Hawk wanted to know what the legal ramifications were, because of insurance, and Matve said she would check on the insurance. A motion to accept the property in lieu of condemnation passed.
The last item on the old business was the Hackley property 101 Hall Street in Sheffield. The building was supposed to be demolished by the end of May, but Hawk said it's "up in the air. Evidently, she is shopping around (for a new demolition contractor)."
In new business, Glotz discussed the Tonya Elletson property on Farm Lane in Pleasant Township saying, "I did a little bit of research on it to give the (planning) commission some background, and I learned the property is actually now in repository, which means that any liens would be erased, with the exception of lot rent. I believe the owner of the property is the father of the young lady who owns the trailer. Apparently the parents contacted the assessment office, and said 'We are converting it over to storage.' Well, the zoning ordinance does not allow mobile homes to be used for storage.

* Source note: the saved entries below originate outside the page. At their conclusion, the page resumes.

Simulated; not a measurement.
{"formula": "CsAlF4·2H2O", "space_group": "C2/c", "property": "relaxed structure and formation energy", "method": {"name": "r²SCAN", "program": "dft", "known_error": "On oxides and halides in our tests, it missed measured formation enthalpies by 0.07 eV per atom and volumes by 1% on average. Its competing phases and elements may have used one too. Put on one zero, their energies agreed within 0.13 meV per atom in nine of ten, but about one magnetic run in fifty ended in another state."}, "notes": ["A learned potential took the relaxation's first steps, and DFT finished it. No distortion of lower symmetry was looked for, except any that an order of spins or orbitals brings, so the crystal may be unstable against one.", "The hull is built from a list of measured and predicted phases of these elements, in the same method. Most of those were relaxed by a learned potential and then loosely by DFT, which in a few left the potential's cell as it was.", "The formation energy leaves out zero-point energy, which matters with so much hydrogen.", "A label such as H1 counts that element's sites, in the structure's order.", "Our list of phases has no other structure of this formula, so none was compared.", "The gap in r²SCAN is typically 20 to 30% too narrow, by our tests."], "structure": {"cell": {"a": 11.498, "b": 6.65, "c": 8.828, "beta": 123.4}, "sites": [["Cs", "4e", 0, 0.2269, 0.25], ["Al", "4c", 0.25, 0.25, 0], ["O", "8f", 0.1425, 0.3423, 0.7517], ["H", "8f", 0.0548, 0.2731, 0.6623], ["H", "8f", 0.1829, 0.4054, 0.689], ["F", "8f", 0.092, 0.1695, 0.9757], ["F", "8f", 0.2313, 0.4964, 0.0709]], "relaxed_in": "r²SCAN", "before_relaxation": {"source": "a calculated one from the Materials Project", "space_group": "C2/c", "cell": {"a": 11.522, "b": 6.822, "c": 9.062, "beta": 123.42}, "sites": [["Cs", "4e", 0, 0.2208, 0.25], ["Al", "4c", 0.25, 0.25, 0], ["O", "8f", 0.1439, 0.3402, 0.755], ["H", "8f", 0.0547, 0.2725, 0.6658], ["H", "8f", 0.1832, 0.4054, 0.693], ["F", "8f", 0.0879, 0.1707, 0.9695], ["F", "8f", 0.2291, 0.4921, 0.0705]]}}, "values": {"formation_energy_eV_per_atom": -2.357, "energy_above_hull_meV_per_atom": 0, "cohesive_energy_eV_per_atom": 4.26, "band_gap_eV": 7.33, "gap_is_direct": false, "least_direct_gap_eV": 7.37, "density_g_per_cm3": 3.2, "volume_Å3_per_atom": 11.74, "magnetic_order": "none", "dimensions_of_bonding": 3, "is_polar": false, "nearest_neighbours_Å": {"O–H": 0.99, "H–F": 1.57, "Al–F": 1.79, "Cs–F": 3.0}, "neighbours": {"Cs": "8 F at 3.00 to 3.19 Å and 2 O at 3.30 Å [2 more O at 3.86 Å]", "Al": "4 F (2 at 1.79 and 2 at 1.81 Å) and 2 O at 1.93 Å [AlF₄O₂ octahedron]", "O": "2 H at 0.99 Å (110° apart), 1 Al at 1.93 Å and 1 Cs at 3.30 Å", "H1 and H2": "1 O at 0.99 Å, facing 1 F at 1.57 to 1.59 Å (O–H···F 174 to 176°)", "F1 and F2": "1 H at 1.57 to 1.59 Å (bonded to another atom), 1 Al at 1.79 to 1.81 Å and 2 Cs at 3.00 to 3.19 Å"}, "lowest_mixture_of_other_formulas": [{"formula": "H2O", "space_group": "Cmc2_1", "share_of_atoms": 0.5, "formation_energy_eV_per_atom": -1.045, "structure_is_from": "the Materials Project"}, {"formula": "CsAlF4", "space_group": "P-62m", "share_of_atoms": 0.5, "formation_energy_eV_per_atom": -3.653, "structure_is_from": "the Materials Project"}], "energy_above_that_mixture_meV_per_atom": -8}, "notes_on_the_results": {"notes": ["The formation energy is relative to bcc Cs, fcc Al, O₂ molecules, H₂ molecules and F₂ molecules.", "The relaxed crystal is itself among the listed phases, one from the Materials Project, and the Materials Project or the COD lists a sample in its space group.", "No moments survive from a start with parallel spins.", "The band gap is indirect, from the zone-boundary point k = (1, 0, 0) to Γ. The least direct gap lies at Γ. Here k is in the reciprocal axes of the conventional cell."]}, "run_times": {"relaxation_and_ground_state": ["The learned potential PET-MAD, first guess at the structure, which DFT may not use (24 atoms): 16 s on 4 vCPUs (AMD EPYC).", "r²SCAN single point (24 atoms, 36 k-points, spin-polarised): 17 s on 4 vCPUs (AMD EPYC).", "r²SCAN single point (24 atoms, 144 k-points): 8 s on 16 vCPUs (AMD EPYC).", "r²SCAN relaxation (24 atoms, 36 k-points, 5 steps): 8 s on 16 vCPUs (AMD EPYC).", "r²SCAN single point with band energies (24 atoms, 36 k-points, bands at 93 k-points): 9 s on 16 vCPUs (AMD EPYC).", "r²SCAN single point with band energies (24 atoms, 36 k-points, bands at 19 k-points): 13 s on 4 vCPUs (AMD EPYC).", "Together these used 9.7 vCPU-minutes."]}}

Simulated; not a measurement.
{"formula": "Ba3SiO5", "space_group": "I4/mcm", "property": "Seebeck coefficient against doping and temperature", "of": {"carriers": "electrons"}, "method": {"name": "Boltzmann equation at a constant relaxation time, on HSE06's bands with spin–orbit coupling, as our own script fitted them to its levels and r²SCAN's", "program": "The DFT code and BoltzTraP2 26.3.1", "known_error": "In our only tests with gaps over 1 eV in r²SCAN, on three oxides and TiCoSb, whose gaps reach 2.2 eV, it fell short of all 14 measured coefficients, typically by a third."}, "notes": ["BoltzTraP2 interpolated the bands from 340 k-points that symmetry leaves distinct, and misses further points near the edges by about 1 meV.", "Each mass is that of one parabolic band with as many electrons and the same conductivity or Seebeck coefficient.", "The values without an axis are for grains of all orientations side by side.", "While one sign of carrier conducts, the coefficient depends on how the relaxation time changes with energy, and not on its length. The second set of values has scattering in proportion to the density of states, which in doped crystals missed measurements by more, nearly always falling short, and sometimes had the wrong sign.", "The highest power factor is sought among the dopings of 10¹⁷ to 10²¹ per cm³ that give the coefficient the carriers' own sign, and leave the Fermi level within 0.5 eV of the gap.", "Doping only moves the Fermi level in the static crystal's bands, which is crude at 10²¹ per cm³. Phonon drag and polarons are left out, and whether the crystal can be so doped or so heated isn't calculated.", "The remaining notes are on the crystal's structure and ground state.", "The gap in r²SCAN is typically 20 to 30% too narrow, by our tests."], "structure": {"cell": {"a": 7.299, "c": 11.274}, "sites": [["Ba", "4a", 0, 0, 0.25], ["Ba", "8h", 0.1825, 0.6825, 0], ["Si", "4b", 0, 0.5, 0.25], ["O", "4c", 0, 0, 0], ["O", "16l", 0.1272, 0.6272, 0.3373]], "relaxed_in": "r²SCAN", "starting_structure": "a measured one from the Crystallography Open Database"}, "values": {"net_doping_per_cm3": [1e+18, 1e+19, 1e+20, 1e+21], "seebeck_coefficient_microvolt_per_K": {"300 K": [-652, -455, -265, -95], "600 K": [-731, -532, -335, -138], "900 K": [-760, -561, -363, -162]}, "seebeck_coefficient_with_scattering_by_density_of_states_microvolt_per_K": {"300 K": [-577, -381, -201, -96], "600 K": [-701, -504, -310, -136], "900 K": [-745, -546, -349, -155]}, "seebeck_coefficient_by_axis_microvolt_per_K": {"a": {"300 K": [-655, -458, -270, -107], "600 K": [-744, -546, -349, -154], "900 K": [-777, -579, -380, -180]}, "c": {"300 K": [-652, -454, -263, -92], "600 K": [-727, -528, -331, -134], "900 K": [-754, -556, -357, -155]}}, "conductivity_over_relaxation_time_1e18_per_ohm_m_s": {"300 K": [0.016, 0.16, 1.6, 16], "600 K": [0.016, 0.16, 1.6, 16], "900 K": [0.015, 0.15, 1.5, 15]}, "conductivity_over_relaxation_time_by_axis_1e18_per_ohm_m_s": {"a": {"300 K": [0.005, 0.05, 0.5, 5.3], "600 K": [0.0053, 0.053, 0.53, 5.6], "900 K": [0.0055, 0.055, 0.55, 5.6]}, "c": {"300 K": [0.038, 0.38, 3.8, 37], "600 K": [0.037, 0.37, 3.7, 35], "900 K": [0.034, 0.34, 3.4, 33]}}, "fermi_level_above_the_conduction_band_bottom_eV": {"300 K": [-0.12, -0.06, 0.0, 0.1], "600 K": [-0.31, -0.19, -0.07, 0.09], "900 K": [-0.51, -0.33, -0.15, 0.06]}, "conductivity_mass_in_electron_masses": {"300 K": [1.8, 1.8, 1.8, 1.8], "600 K": [1.8, 1.8, 1.8, 1.8], "900 K": [1.9, 1.9, 1.9, 1.9]}, "seebeck_mass_in_electron_masses": {"300 K": [3.4, 3.4, 3.6, 3.4], "600 K": [3.1, 3.1, 3.1, 2.7], "900 K": [2.6, 2.6, 2.6, 2.3]}, "highest_power_factor_over_relaxation_time_1e10_W_per_m_K2_s": {"300 K": 17, "600 K": 31, "900 K": 39}, "doping_at_that_power_factor_per_cm3": {"300 K": 5e+20, "600 K": 7e+20, "900 K": 8e+20}, "seebeck_coefficient_at_that_power_factor_microvolt_per_K": {"300 K": -143, "600 K": -172, "900 K": -182}, "gap_of_these_bands_eV": 4.98}, "ground_state": {"method": "r²SCAN", "program": "dft", "energy_above_hull_meV_per_atom": 0, "magnetic_order": "none"}, "notes_on_the_results": {"notes": ["The bands are r²SCAN's, corrected by a fit to HSE06's own levels at 35 k-points. Near the edges the fit misses a point that is left out of it by about 2 meV, on average.", "The bands have a gap of 4.98 eV, against a gap of 3.98 eV in r²SCAN with spin–orbit coupling.", "Within 0.3 eV of their bottom, the conduction bands have minima at the zone-boundary point k = (0, 0, 1) (one valley). Here k is in the reciprocal axes of the conventional cell. Valleys with a barrier of under 15 meV between them count as one."]}, "run_times": {"this_property": ["r²SCAN+SOC single point with band energies, 7 runs (18 atoms, 32 k-points): from 38 s (bands at 5 k-points) to 3.2 min (bands at 82 k-points) on 16 vCPUs, summing to 14 min.", "Gaussian-process model of a hybrid's correction to the bands, 3 runs: 2 s each on 4 vCPUs (Intel Xeon), summing to 6 s.", "HSE06+SOC single point with band energies, 2 runs (18 atoms, 16 k-points, light settings): 7.7 min (bands at 12 k-points) and 29 min (bands at 18 k-points) on 16 vCPUs (AMD EPYC).", "BoltzTraP2, band interpolation and Boltzmann transport (18 atoms, 14 bands, 340 irreducible k-points): 5 s on 4 vCPUs (Intel Xeon).", "BoltzTraP2, band interpolation and search for valleys (18 atoms, 14 bands, 340 irreducible k-points): 2 s on 4 vCPUs (Intel Xeon).", "Together these used 13 vCPU-hours."]}}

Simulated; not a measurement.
{"formula": "Hf2Pt2Au", "space_group": "P4/mbm", "property": "relaxed structure and formation energy", "method": {"name": "r²SCAN", "program": "dft", "known_error": "On alloys and other crystals with few anions or none in our tests, it missed measured formation enthalpies by 0.05 eV per atom and volumes by 1.5% on average. Its competing phases and elements may have used any of our builds. Put on one zero, their energies agreed within 0.13 meV per atom in nine of ten, but about one magnetic run in fifty ended in another state."}, "notes": ["A learned potential took the relaxation's first steps, and DFT finished it. No distortion of lower symmetry was looked for, except any that an order of spins or orbitals brings, so the crystal may be unstable against one.", "The values with spin–orbit coupling rest on a further run, with no atom moved. All the others leave it out.", "The hull is built from a list of measured and predicted phases of these elements, in the same method. Most of those were relaxed by a learned potential and then loosely by DFT, which in a few left the potential's cell as it was.", "In our tests the cohesive energies of 22 transition metals missed by 0.4 eV per atom on average, and a compound carries its elements' errors in proportion.", "The states at the Fermi level are averaged over about 0.1 eV.", "The formation energy is relative to hcp Hf, fcc Pt and fcc Au.", "Our list of phases has no other structure of this formula, so none was compared."], "values": {"formation_energy_eV_per_atom": -0.976, "energy_above_hull_meV_per_atom": 100, "cohesive_energy_eV_per_atom": 6.48, "band_gap_eV": 0.0, "states_at_fermi_level_per_eV_per_atom": 0.54, "unenhanced_sommerfeld_coefficient_mJ_per_K2_per_mol_of_atoms": 1.28, "density_g_per_cm3": 16.95, "volume_Å3_per_atom": 18.5, "magnetic_order": "none", "formation_energy_with_spin_orbit_eV_per_atom": -0.974, "band_gap_with_spin_orbit_eV": 0.0, "states_at_fermi_level_with_spin_orbit_per_eV_per_atom": 0.5, "dimensions_of_bonding": 3, "is_polar": false, "nearest_neighbours_Å": {"Hf–Pt": 2.69, "Pt–Au": 2.92}, "neighbours": {"Hf": "6 Pt (2 at 2.69 and 4 at 2.80 Å), 4 Au at 3.24 Å and 3 Hf (2 at 3.31 and 1 at 3.55 Å)", "Pt": "6 Hf (2 at 2.69 and 4 at 2.80 Å), 1 Pt at 2.79 Å and 2 Au at 2.92 Å", "Au": "4 Pt at 2.92 Å, 8 Hf at 3.24 Å and 2 Au at 3.31 Å"}, "lowest_mixture_of_other_formulas": [{"formula": "HfPtAu", "space_group": "P4/nmm", "share_of_atoms": 0.6, "formation_energy_eV_per_atom": -0.979, "structure_is_from": "OQMD"}, {"formula": "HfPt", "space_group": "Cmcm", "share_of_atoms": 0.4, "formation_energy_eV_per_atom": -1.221, "structure_is_from": "the Materials Project"}], "energy_above_that_mixture_meV_per_atom": 100}, "structure": {"cell": {"a": 7.475, "c": 3.31}, "sites": [["Hf", "4g", 0.1681, 0.6681, 0], ["Pt", "4h", 0.3682, 0.8682, 0.5], ["Au", "2b", 0, 0, 0.5]], "relaxed_in": "r²SCAN", "before_relaxation": {"source": "a calculated one from the Alexandria database", "space_group": "P4/mbm", "cell": {"a": 7.519, "c": 3.32}, "sites": [["Hf", "4g", 0.1682, 0.6682, 0], ["Pt", "4h", 0.3685, 0.8685, 0.5], ["Au", "2b", 0, 0, 0.5]]}}, "notes_on_the_results": {"notes": ["No lower state came from starting with parallel or opposed spins."]}, "run_times": {"relaxation_and_ground_state": ["The learned potential PET-MAD, first guess at the structure, which DFT may not use (10 atoms): 13 s on 4 vCPUs (AMD EPYC).", "r²SCAN single point, 8 runs (10 atoms): from 12 s (63 k-points, spin-polarised) to 69 s (192 k-points, spin-polarised, light settings) on 4 vCPUs (Intel Xeon), summing to 4.7 min.", "r²SCAN single point, 3 runs (20 atoms, 96 k-points, spin-polarised, light settings): 16 to 28 s each on 16 vCPUs (Intel Xeon), summing to 67 s.", "r²SCAN relaxation (10 atoms, 275 k-points, 5 steps): 10 s on 16 vCPUs (Intel Xeon).", "r²SCAN single point with band energies (10 atoms, 252 k-points, bands at 140 k-points): 19 s on 16 vCPUs (Intel Xeon).", "r²SCAN single point with density of states (10 atoms, 108 k-points, 864-point k-mesh for the density of states): 37 s on 4 vCPUs (Intel Xeon).", "r²SCAN+SOC single point with density of states (10 atoms, 108 k-points, 864-point k-mesh for the density of states): 50 s on 16 vCPUs (Intel Xeon).", "Together these used 61 vCPU-minutes."]}}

So we've got a situation where it's not an allowable use as storage, and you've got the ownership of the trailer, which is blighted in one person's name sitting on a lot that's owned by another individual. So, whose responsibility is it? Is it the owner? Is it the property owner?"
The authority referred the matter to Stapleford.
The David and Judyth Smith property, 463 Pleasant Drive, was the last of the new business. Glotz reported that the owners are going to remove the building, and it will be gone by the end of summer.
At the end of the meeting, Zavinski said, "There is an organization called Pa COG (council of governments), and everybody has been watching what Warren County has been doing on blighted properties. We're kind of the guinea pig." He also said a number of COGs from across the state are very interested in Warren's work and would like to set up a meeting. Hawk said the program is "the most unique in the state."
Zavinski added, "They've picked up that we are doing a great job. Everybody's doing a great job. Plus the fact, you name it, we've touched upon it."